7. Functions of the Chief Executive Officer – In relation to the registration of foreign investment in Samoa, the Chief Executive Officer is responsible for:
(a) the coordination, establishment, maintenance and review of the—
(i) Reserved List; and
(ii) Restricted List; and
(b) the receipt and processing of applications for Foreign Investment Registration; and
(c) the issuing of certificates; and
(d) the monitoring of foreign investment in Samoa.
7A. Functions of the Ministry – (1) In relation to foreign investment in Samoa, the functions of the Ministry shall include but are not limited to the following:
(a) providing policy advice on foreign investment promotion and industry development to the Minister and Cabinet;
(b) providing advice on the application of this Act and foreign investment schemes administered by the Ministry;
(c) consulting with relevant government and non- governmental organisations in relation to areas in paragraphs (a) and (b);
(d) providing advice to overseas bodies and agencies including regional and international organisations in relation to areas in paragraphs (a) and (b);
(e) monitoring and enforcing compliance with the requirements of this Act;
(f) coordinating or carrying out investigation relating to a foreign investment query or complaint;
(g) providing a Secretariat for the Trade, Commerce and Industry Development Board and the Foreign Advisory Committee;
(h) maintaining a register of foreign investors and their investments;
(i) coordinating information on the state of industry and economic development;
(j) consulting with Ministries and other relevant stakeholders on issues related to trade, commerce and industry;
(k) disseminating information on the functions of the Ministry on foreign investment and the related schemes administered by the Ministry;
(l) assessing and attending to the training needs of the Ministry on foreign investment;
(m) creating and updating foreign investment promotional tools for Samoa;
(n) engage in joint coordination with other Ministries and agencies in the facilitation of foreign investment activities that promote Samoa as an investment location;
(o) any other functions to implement the provisions of this Act.
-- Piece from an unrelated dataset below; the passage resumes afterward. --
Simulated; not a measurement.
{"formula": "KTlAg2Br6", "space_group": "R3", "property": "effective masses", "method": {"name": "r²SCAN+rVV10 without spin–orbit coupling or phonons, as the bare bands' conductivity masses, averaged over each edge's carriers at 300 K", "program": "The DFT code and BoltzTraP2 26.3.1"}, "notes": ["A carrier's mass is the harmonic mean over directions.", "The distance to the next band is the least at one k-point, among the states within 0.1 eV of the edge.", "Coordinates of k are in the reciprocal axes of the conventional cell.", "The remaining notes are on the crystal's structure and ground state.", "r²SCAN+rVV10 puts Cu's and Ag's filled d levels too high, so such a compound's gap is typically 1 to 2 eV too narrow, and can close."], "caution": "Some of these results are doubtful; see the notes after them.", "structure": {"cell": {"a": 7.211, "c": 20.05}, "sites": [["K", "3a", 0, 0, 0], ["Tl", "3a", 0, 0, 0.4832], ["Ag", "3a", 0, 0, 0.2972], ["Ag", "3a", 0, 0, 0.815], ["Br", "9b", 0, 0.341, 0.8888], ["Br", "9b", 0.0081, 0.6045, 0.0617]], "relaxed_in": "r²SCAN+rVV10", "starting_structure": "a calculated one from the Alexandria database"}, "values": {"electron_mass_mₑ": 0.53, "electron_masses_by_direction_mₑ": {"in the ab plane": 0.45, "along c": 0.82}, "electron_density_of_states_mass_mₑ": 0.49, "effective_density_of_conduction_states_at_300_K_per_cm3": 8.7e+18, "conduction_bottom_at": "Γ", "distance_to_the_next_conduction_band_eV": 2.46, "hole_mass_mₑ": 1.6, "hole_masses_by_direction_mₑ": {"in the ab plane": 1.9, "along c": 1.2}, "hole_density_of_states_mass_mₑ": 4.7, "effective_density_of_valence_states_at_300_K_per_cm3": 2.6e+20, "valence_top_at": "near k = (0, 0, 0.21)", "distance_to_the_next_valence_band_eV": 0.0}, "ground_state": {"method": "r²SCAN+rVV10", "program": "dft", "energy_above_hull_meV_per_atom": 39, "magnetic_order": "none"}, "notes_on_the_results": {"notes": ["The gap of these bands, 0.53 eV, is well under HSE06's with spin–orbit coupling, 1.26, so their edges may be other states than the real ones, or have other shapes."], "on_the_method": {"known_error": "These bands' gap is far from HSE06's, which our tests don't cover, and a light band's mass can then be off by a factor of two or more."}}, "run_times": {"this_property": ["r²SCAN+rVV10 single point with band energies, 6 runs (10 atoms, 98 k-points): from 9 s (bands at 36 k-points) to 35 s (bands at 266 k-points) on 16 vCPUs (Intel Xeon), summing to 2.4 min.", "r²SCAN+rVV10 single point with band energies (10 atoms, 98 k-points, bands at 1 k-point): 14 s on 4 vCPUs (Intel Xeon).", "BoltzTraP2, band interpolation and Boltzmann transport (10 atoms, 3 bands, 561 irreducible k-points): 14 s on 4 vCPUs (AMD EPYC).", "Together these used 40 vCPU-minutes."]}}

(2) Further functions of the Ministry in relation to foreign investment may be prescribed by regulations.
8. Receipt and approval of applications for foreign investment registration – (1) Upon receipt of an application for registration under this Act, in the prescribed form, the Chief Executive Officer shall consider the proposed business or economic activities against the Reserved, Restricted and Prohibited Lists following the relevant process prescribed by regulations, and:
(a) issue within the prescribed time, a certificate if the application relates to business or economic activities that—
(i) are not included in the Prohibited and Reserved Lists; or
(ii) are included in the Restricted List, but which meet the conditions applicable to the proposed business; or
(b) advise the applicant that the application has been rejected on the grounds that the business or economic activities—
(i) are included in the Prohibited, Reserved or Restricted Lists; or
(ii) are included in the Restricted List, and that the proposed business fails to meet the prescribed conditions.
(2) A certificate issued under subsection (1)(a)(ii) shall have endorsed on it a list of the prescribed conditions.
(3) If the Chief Executive Officer is unable to determine whether a proposed business will include a business or economic activity that is included in the Prohibited, Reserved or Restricted Lists, the Chief Executive Officer shall refer the matter to the Minister, whose determination in this respect shall bind the Chief Executive Officer.
(4) Where a matter has been referred to the Minister under subsection (3) and any issue regarding the matter relates to the possible application of the Prohibited List, the Minister shall consult with:
(a) the Commissioner for Inland Revenue;
(b) the Chief Executive Officer;
(c) the Attorney General; or
(d) any other Ministry or agency, which the Minister deems necessary before making a determination.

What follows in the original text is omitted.